Qatar is to allow an American couple to fly home Wednesday, after a three-day holdup since they were cleared of wrongdoing in their adopted daughter's death, the US ambassador said.
An appeals court in Doha on Sunday acquitted Matthew and Grace Huang of parental neglect following the death of eight-year-old Gloria, who had been adopted from an orphanage in Ghana, and said they were free to leave.
But at the airport, the Huangs were prevented from leaving Doha.
In a Tweet on Tuesday, US ambassador Dana Shell Smith wrote: "Just informed by GoQ (the government of Qatar) that all requirements met... travel ban to be lifted. Huangs can go tomorrow (Wednesday)."

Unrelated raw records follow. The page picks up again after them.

First-principles data

[r2SCAN+rVV10] monoclinic In2Ba2Sb3 (space group C2/m, No. 12): ρλ figure of merit along the worst transport axis = 331 ×10⁻¹⁶ Ω m²
[r2SCAN+U+rVV10] MnCrI4 (space group C2/m): Bader partial charge averaged over Mn sites = 1.21 e, Bader partial charge averaged over Cr sites = 1.13 e, Bader partial charge averaged over I sites = -0.59 e
[r2SCAN+U] Na2CoV2O4F6·2H2O (space group P21/c): electron effective mass m* = 7.10 m₀
[r²SCAN] MgHfPtZn (space group F-43m): elastic constant C11 = 166 GPa, elastic constant C12 = 118 GPa, elastic constant C44 = 74.8 GPa
[r2SCAN+U] orthorhombic Fe2Li2SiO6 (space group C222, No. 21): shortest Si–O bond length = 1.62 Å, shortest Fe–O bond length = 1.85 Å, shortest Li–O bond length = 2.01 Å
[r2SCAN+rVV10] Rb3Sc2CrTe6 (space group C2/m): magnitude of the Cr quadrupole coupling constant = 0.899 MHz, Cr NQR frequency ν_NQR (highest line) = 0.509 MHz
[r²SCAN] tetragonal Ga2CuPt4Ni (space group P4/mmm, No. 123): ρλ figure of merit along the worst transport axis = 23.7 ×10⁻¹⁶ Ω m²
[r²SCAN] HoOsB2 (space group Pnma): elastic constant C11 = 381 GPa, elastic constant C12 = 92.4 GPa, elastic constant C13 = 141 GPa, elastic constant C22 = 439 GPa, elastic constant C23 = 164 GPa, elastic constant C33 = 389 GPa
[r²SCAN] tetragonal Sn4GaPd3La2 (space group P-4m2, No. 115): real part of the dielectric constant at a wavelength of 633 nm = -3.2, ε_2 at 633 nm = 20
[r²SCAN] cubic ZnAuTiMg (space group F-43m, No. 216): Ti-3d N(E_F) per eV per Ti atom = 1.36, Au-5d N(E_F) per eV per Au atom = 0.13, Zn-3d N(E_F) per eV per Zn atom = 0.009
[r²SCAN] HfVAl (space group Imma): principal EFG component V_zz at the Hf site = -8.94 ×10²¹ V/m², η of the EFG at Hf = 0.18, magnitude of the Hf quadrupole coupling constant = 728 MHz, Hf NQR frequency ν_NQR (highest line) = 156 MHz, principal EFG component V_zz at the V site = -1.48 ×10²¹ V/m², η of the EFG at V = 0.11
[r2SCAN+rVV10] trigonal TcCuCsBr6 (space group P312, No. 149): magnetic moment per atom = 0.00 μB/atom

Calculated properties

Within r2SCAN+D4, sulfur substituting for chlorine in Au1 Cl1 Rb2 (R-3m, rhombohedral) (1 in 7) is found to have a ΔE_sub of 3.3 eV. The (10-10) surface of ZrPtSi (P63mc) (3.6 Å film) was studied in PET-MAD-S 1.6 (machine-learned potential), where its specific surface energy equals 2.1 J m⁻². Within PBEsol, molybdenum substituting for chromium (3-fold site) in C6 Cr23 (Fm-3m, cubic) (1 in 23) is found to have a density of states N(E) averaged over approximately EF ± 0.4 eV of 0.830 states/eV per atom. MoReSn2S8 (P1) was studied in r2SCAN+rVV10, where its lattice constant a equals 3.332 Å, its unit cell dimension b equals 6.196 Å and its c-axis length equals 12.39 Å. Indium substituting for mercury (site 1 of 3) in Br2 Hg5 O4 (Ibam, orthorhombic) (1 in 20) was studied in LDA (remark: doubtful: it includes the strain energy of another functional's geometry), where its ΔE_sub equals -2.3 eV. Cs3 H6 Ir1 (Fm-3m, cubic) was studied in SevenNet-l3i5+D3(BJ) (machine-learned potential) (remark: without LO-TO splitting), where its highest-frequency Γ mode without LO–TO splitting equals 1914 cm-1. Ga substituting for Pt in BaPtCu (P-6m2) (1 in 8) was studied in r2SCAN+rVV10, where its density of states N(E) averaged over approximately EF ± 0.4 eV equals 0.428 states/eV per atom. Within PBEsol, La1 Pd1 Si1 (Fdd2, orthorhombic) is found to have a density of states N(E) averaged over approximately EF ± 0.4 eV of 0.676 states/eV per atom. The (100) surface of Ca2CdBi2 (Cmc21) (9.5 Å film) was studied in HISS, where its calculated band-gap energy equals 0.8 eV. The (001) facet of Co1 Hf1 Si2 (Cmcm, orthorhombic) (13.6 Å film) was studied in r2SCAN, where its average nearest-neighbor distance equals 2.349 Å, its film thickness (nucleus to nucleus) equals 11.86 Å and its min. internuclear distance equals 2.115 Å. Within r2SCAN, zirconium substituting for hafnium in Ca3 Hf2 N6 Ta1 (C2/m, monoclinic) (1 in 6) is found to have a lattice constant a of 14.53 Å, a unit cell dimension b of 3.240 Å, a c-axis length of 6.710 Å, a doped-site bond distance d_avg, averaged over the 6 nearest neighbours of 2.248 Å and a change in average atomic volume of 0.249 %. The (010) facet of C3 Ti2 V2 (C2/m, monoclinic) (7.5 Å film) was studied in HSE06, where its E_vac − EF equals 3.3 eV. Within HSE06, hafnium substituting for calcium in Ca1 In3 (P63/mmc, hexagonal) (1 in 6) is found to have a density of states N(E) averaged over approximately EF ± 0.4 eV of 0.414 states/eV per atom. Within PBEsol, the (100) facet of Ga4 Y1 (Imma, orthorhombic) (8.8 Å film) is found to have a calculated band-gap energy of 0.0 eV. Within r2SCAN+SOC, arsenic substituting for germanium (9-fold site) in Ge3 Sr5 (I4/mcm, tetragonal) (1 in 12) (remark: doubtful: it includes the strain energy of another functional's geometry) is found to have a ΔE_sub of -1.3 eV. Within WC, the (10-10) facet of Cu2 Ge1 Pd6 (P-62m, hexagonal) (18.8 Å film) (remark: doubtful: it includes the strain energy of another functional's geometry) is found to have a specific surface energy of 1.8 J m⁻².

Simulation summary

- amorphous SiO2 with 4.1 OH per nm², reaction O-H* + Ru(dmbd)(CO)3 → O-Ru(CO)3(dmbd·H)* (Ru(dmbd)(CO)3 = tricarbonyl(2,3-dimethylbutadiene)ruthenium) at a full inhibitor layer of (dimethylamino)trimethylsilane (bound by SiMe3(NMe2) + H* → SiC3H9* + C2H7N; 2.8 per nm²), less one molecule per cell,, 1.45 nm² cell: r²SCAN+rVV10 (remark: one patch of a glass that a learned potential made; the slab has a lower form) Bader atomic charge of the O atom taking part in the reaction, at the transition state -1.45 e, Bader atomic charge of the H atom taking part in the reaction, at the transition state 0.46 e, Bader atomic charge of the Ru atom taking part in the reaction, at the transition state 1.07 e, Bader atomic charge of the C atom taking part in the reaction, at the transition state -0.37 e
- fluorinated α-Al2O3(0001), with 15.3 bridging F per nm², etch step *AlF3 + *O + HF(g) + HF(g) → *AlF3-F + *O-H + HF(g) (HF splitting its H-F bond over AlF3 and O, with a second HF as the proton's relay), cell area 1.37 nm²: r²SCAN+rVV10 q_TS(O) of the reacting atom (Bader) -1.60 e, q_TS(Al) of the reacting atom (Bader) 2.63 e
First-principles data

Within HSE06 on r²SCAN geometries, an O atom (bonded to 2 In, 1 Ga and 1 Zn; 3.92 Å from the defect) at interstitial H (charge +1; as a hydroxyl; nearest metals Zn at 2.4 Å, In at 2.5 Å, In at 2.6 Å, In at 2.7 Å and In at 2.7 Å) in amorphous mixed oxide of indium, gallium and zinc in the atomic proportions 4:1:1 (remark: such values missed their lab check; a learned potential made the glass) is found to have a C_Q (e²qQ/h) of ¹⁷O of 1.90 MHz.

An O atom (bonded to H and C, and to Mo of the surface) of intact adsorbed CF3COOH on adsorbate-free Mo(110) (coverage 0.89 × 10¹⁴ cm⁻²) was studied in RPBE ΔSCF on r²SCAN+rVV10 geometries (remark: its lab check passed, but had no case like this), where its binding energy of the O 1s photoemission line (zero at the Fermi level, calibrated using one measured line) equals 533.30 eV.

Within HSE06, lead incorporated on the indium sublattice (PbIn) in c-indium sesquioxide (Wyckoff position 24d, coordinated by 6 O at an average distance of 2.19 Å) (remark: a further charge may be stable; this method missed its lab check) is found to have a highest stable charge state of 1 e and a minimum stable charge state of 0.00 e.

Within PBE0-D3(BJ)/SMD//B3LYP-D4, the aqueous Si(CH2SiH3)(OH)2-NHSiH3 + F⁻ reaction (Si–N cleavage, SiCN cluster model) (3 additional explicit H₂O, etchant at 1 mol L⁻¹, associative reaction path) (remark: this method missed its lab check; the change with temperature is unreliable; ωB97M-V's Si-N barriers are far below those from measured etch rates) is found to have a log10 of the pseudo-first-order Eyring rate constant per bond in s⁻¹ at 80 °C and 1 mol/L etchant of -0.5.

Within r²SCAN+rVV10, the reaction [C2H3O2]* + MoCp2H2 → H* + [C2H3O2]MoH(C5H5)2* (MoCp2H2 = bis(cyclopentadienyl)dihydridomolybdenum) at a full inhibitor layer of acetic acid (bound by AcOH → C2H3O2* + ½ H2; 5.6 per nm²) on bare TiN(100) (1.78 nm² cell) (remark: an unconfirmed saddle) is found to have a reacting Mo-O distance at the transition state of 2.66 Å, a reacting H-Ti distance at the transition state of 2.12 Å, a reacting Mo-H distance at the transition state of 2.47 Å and a reacting O-Ti distance at the transition state of 4.17 Å.

a free-standing (001) film of 6 cation layers cut from polar orthorhombic (Pca21) Hf0.5Zr0.5O2 (polar axis c, Hf and Zr in alternate planes, with 1 × (Cl⁻ added on the positive face and H⁺ added on the negative face) per 26 Å² cell) was studied in one-shot HSE06 on r²SCAN+rVV10 orbitals and geometries (remark: not checked against measurements; sensitive to the arrangement of H; the k-mesh can miss a band edge), where its χ (bulk CBM, P⁺ surface) equals 2.12 eV and its Eea relative to the bulk conduction-band edge (negatively polarised face) equals 1.70 eV.

Within LDA, the anatase polymorph of TiO2 with 2 Ga and 1 Mo incorporated substitutionally at Ti sites for every 16 formula units (most stable of the configurations tested, unstressed P-4m2 structure, axes as in ideal anatase with a ≤ b) (remark: the same calculation in r2SCAN+rVV10 missed its lab check) is found to have a soft-mode frequency ωs in the a direction of 253 cm-1, an ω_soft (E ∥ b) of 253 cm-1, a soft TO mode frequency for E ∥ c of 334 cm-1, a Δε_soft/ε_ion along a of 0.47, a soft-mode dielectric strength normalised to the sum over all polar phonons (E ∥ b) of 0.47 and a Δε_soft/ε_ion along c of 0.45.

the gas-phase reaction BH2(iPr) → BH + C3H8 was studied in r²SCAN-D4//PBE0-D3(BJ) (remark: not checked against measurements; the program warned about an electronic state), where its reaction enthalpy at 298 K equals 369.5 kJ mol⁻¹.

tetragonal ZrO2:La,Ta (P42/nmc, 12.5% La and 12.5% Ta relative to all cations) (σ = 0, single SQS configuration, Zr24La4Ta4O64) was studied in r²SCAN+rVV10 (remark: the tetragonal cell is distorted, and is tetragonal only on average), where its density equals 6.671 g/cc and its effective infrared-active mode frequency equals 226 cm-1.

Within harmonic transition-state theory on RPBE//rev-vdW-DF2, the reaction N(CH3)2* → CH3NCH2* + H* on W(110) is found to have a base-10 logarithm of the forward reaction rate constant in s⁻¹ at 200 °C of 8.1, a base-10 logarithm of the forward reaction rate constant in s⁻¹ at 300 °C of 8.9, a base-10 logarithm of the forward reaction rate constant in s⁻¹ at 400 °C of 9.5 and a base-10 logarithm of the per-site reverse rate constant in s⁻¹ at 300 °C and unit coverages of 0.6.

Within HSE06, a substitutional silver impurity (AgSi) in elemental silicon (ground-state structure at each charge state q) (remark: the spin is unsure; it may have changed its form) is found to have a strain-induced shift in formation energy for the lowest-energy defect orientation, uniaxial stress along [110], +1% strain, q = 0 of -82 meV.

An O atom (neighbours Zn at 1.96 Å (which has 4 O), In at 2.08 Å (4 O), In at 2.13 Å (5 O), In at 2.46 Å (5 O); 2.51 Å from the defect) at an O vacancy (charge +2; the missing O was bonded to 1 In, 1 Ga and 1 Zn; nearest metals Ga at 2.0 Å, Zn at 2.1 Å, In at 2.3 Å, Ga at 2.6 Å and Ga at 3.3 Å) in amorphous InGaZnO4 of low density (5.53 g/cm³) was studied in r²SCAN with half a core hole (remark: such values missed their lab check; a learned potential made the glass; includes a lasting rearrangement of the glass), where its ΔE_onset (O K-edge XAS, relative to the same atom without the defect) equals -0.46 eV and its O K-edge XANES centroid shift (same atom, with defect minus without) equals -0.36 eV.

One CO2 molecule in bond-switch-generated a-SiO2 of normal density (lowest-energy site in one cell, centered 2.98 Å from the nearest atom of the pristine glass, shortest O–O contact 2.85 Å) was studied in PBE0-D3(BJ) on r²SCAN+rVV10 geometries (remark: not checked against measurements; the glass is a bond-switching model), where its gas insertion energy E_ins (w.r.t. the free gas, negative for binding) equals -0.39 eV.

Within r²SCAN-D4/SMD//B3LYP-D4, aq. HO2⁻ oxidation of GeHF2-SiH3 (Ge-Si bond, cluster model for SiGe) (3 more waters included explicitly, 1 mol dm⁻³ etchant, oxidation proceeds stepwise) (remark: this method missed its lab check) is found to have a Gibbs free energy of the reactant complex relative to the separated reactants at 25 °C of 12.5 kJ mol⁻¹, a Gibbs free energy of the first intermediate (adduct) relative to the separated reactants at 25 °C of -32.1 kJ mol⁻¹, a Gibbs energy of the second transition state relative to the separated reactants (Si-O forms, Ge-Si breaks and Ge-O breaks, 25 °C) of 5.8 kJ/mol, a ΔG of IM2 relative to isolated reactants at 25 °C (bond broken, vacated site empty) of -45.6 kJ mol⁻¹, a Gibbs energy of the third transition state relative to the separated reactants (Ge-O forms and O-O breaks, 25 °C) of -29.6 kJ/mol and a ΔG(separated reactants → product complex) at 25 °C of -502.2 kJ mol⁻¹.

5-atom silver cluster on the (111) surface of aluminum (unreacted with the surface) was studied in RPBE (remark: the same calculation in r2SCAN+rVV10 missed its lab check), where its energy of the heaped or upright form less the flat-lying form equals 0.39 eV.

Within r²SCAN+rVV10, Ti(NMe2)4 adsorbed on Si0.5Ge0.5(100)-(2×1), with one Cl on each dimer atom (undissociated, 0.82 molecules/nm²) (remark: the gap nearly closes, so it's sensitive to the cell and method; one random arrangement of the alloy; at best metastable, as a reacted form is lower in r2SCAN+rVV10) is found to have a shortest adsorbate-surface Ti(ads)···Cl(surf) contact (non-bonded) of 3.97 Å and a maximum adsorption-induced Ti–N bond length change of 0.011 Å.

State Department spokeswoman Jen Psaki told reporters in Washington on Monday that US officials were working with Qatari counterparts to resolve the case.
"While the case was overturned, the travel ban was not yet overturned," spokeswoman Psaki said, referring to "some paperwork that needs to be filed."

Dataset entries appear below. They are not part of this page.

[M08-SO] CTe₂ [P4₂/mnm]: calculated E_g = 2.62 eV
[HSE12s] Ag2HgSiSe3Te [Cm]: calculated E_g = 0.86 eV
[PBE0-1/3] Sc₂Se₃ [Pnma]: calculated E_g = 2.12 eV; vs measured: Sc2Se3 (Fddd): band gap 2.13 eV
[HSE] CuAg₃S₂ [I4₁/a], (001) biaxial strain, ε_∥ = +1.6%, ε_⊥ = 0: calculated E_g = 2.00 eV; vs measured: unstrained CuAg3S2 (tetragonal, I41/amd): band gap 1.05 eV (298 K, direct, approximate value)
[r²SCAN] Al₄PAsSb₂ [Cm], under uniaxial strain of +3% in the [001] direction: calculated E_g = 1.08 eV
[TASK] Mg2Cu3Si-type Co₃Mn₂Ge: calculated E_g = 0.00 eV
[HSE06+D3] Bi₃ScSb₂Te₉ [P3m1], +1% uniaxial deformation along [112̄0], cell otherwise fixed: calculated E_g = 0.64 eV
[PBE0] SnWO₄ [Pnna], strained +3.6% in shear between [010] and [001]: calculated E_g = 2.83 eV; vs measured: unstrained SnWO4 (α (orthorhombic), Pnna): band gap 1.7 eV (indirect, approximate)
[PBEsol+DMFT] AlFeRu₂ [Fm3̄m], +0.8% (110) biaxial strain (remark: not the ground state): calculated E_g = 0.00 eV
[GGA-PBEsol] Ga₄CO₄ [Cmc2₁]: calculated E_g = 2.75 eV
[r2SCANh] SnZnAu₂S₄ [I4̄2m], using the Ag₂ZnSnS₄ cell parameters: calculated E_g = 0.25 eV
[r²SCAN] Cu₂Nb [Immm]: calculated E_g = 0.00 eV
[HSE] Zr5Ni2Au [P-4m2]: calculated E_g = 0.00 eV
[r2SCAN+rVV10] Pt₂VS₆ [P3̄m1]: calculated E_g = 0.00 eV
[PBEsol+SOC] NiCu₄Pt₂Rh [I4/mmm], (001) biaxial strain, ε_∥ = -1.5%, ε_⊥ = 0: calculated E_g = 0.00 eV
[HSE] CaH₂ [Fm3̄m]: calculated E_g = 1.11 eV
[HSE03] VInCd₂As₄ [I4̄] (remark: doubtful: the k-points may have missed a band edge, or a crossing of bands): calculated E_g = 0.43 eV
[r2SCAN+D3(BJ)] CGa₄Cl₆O [R3m], P = 1 GPa: calculated E_g = 2.90 eV
[HISS] MnNb₈ [I4/mmm]: calculated E_g = 0.00 eV
[r²SCAN] TiZrMg₂O₆ [R3], -2.4% (112̄0) biaxial strain: calculated E_g = 3.98 eV
[mBJ+SOC] AlIrTiSr [F4̄3m]: calculated E_g = 0.43 eV
[vdW-DF-C09] AuNi₂La₂ [Cmmm], -1.6% (001) biaxial strain: calculated E_g = 0.00 eV
[r2SCANh] SrTe₃ [P4̄2₁m], P = 0.5 GPa: calculated E_g = 1.29 eV
[GGA-PBEsol] Mn₂Cl₂BrI [Cm], spiral order, spins rotating in 120° steps: calculated E_g = 1.38 eV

When ScTlGeCl6 (11-20) (#149) (13.4 Å thick) is calculated with LDA, the conduction band minimum below the vacuum level is 3.69 eV.
We ran GGA-PBEsol on Li3Ba2TaN4 (001) (#15) (9.6 Å thick) and found that its conduction band minimum below the vacuum level is 1.06 eV.
When the (11-20) surface of La2PdNiSb2 (P-6m2) (4.5 Å film) is calculated with r²SCAN, the conduction band minimum below the vacuum level is 3.56 eV.
We ran GAM on CsHIF7 (100) (#2) (10.2 Å thick) and found that its conduction band minimum below the vacuum level is 2.94 eV.
When CsAgBr2 (001) (#129) (10.1 Å thick) is calculated with PBEsol+D3(BJ), the conduction band minimum below the vacuum level is 3.19 eV.
When a sheet of Pt4S3Se5 (Cm) (1 layer) is calculated with HISS (remark: doubtful), the conduction band minimum below the vacuum level is 3.93 eV.
When a sheet of Tl2O (#166) (2 monolayers) is calculated with r²SCAN+rVV10, the conduction band minimum below the vacuum level is 3.80 eV.
We ran r²SCAN+D3(BJ) on the (100) surface of FrNa2AsS4 (I-42m) (10.8 Å film) and found that its conduction band minimum below the vacuum level is 3.27 eV.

The Huangs, who are of Asian descent, were arrested in January 2013.
They were initially accused of starving Gloria to death to sell her organs, but later jailed for three years for parental neglect.
They insist that Gloria died of an eating disorder rooted in a troubled early childhood.
They were released in November last year pending an appeal, but the court at the time denied their request to leave Qatar to join their other two adopted children in the United States.
Adoption and multiracial families are rare in Qatar, a conservative Arab emirate, and the family's supporters maintain Qatari authorities misunderstood the Huangs' situation.
The public prosecutor originally pushed for the death penalty for the couple.
The Huangs moved to Qatar in 2012 for Matthew, an engineer, to work on infrastructure projects linked to the 2022 football World Cup.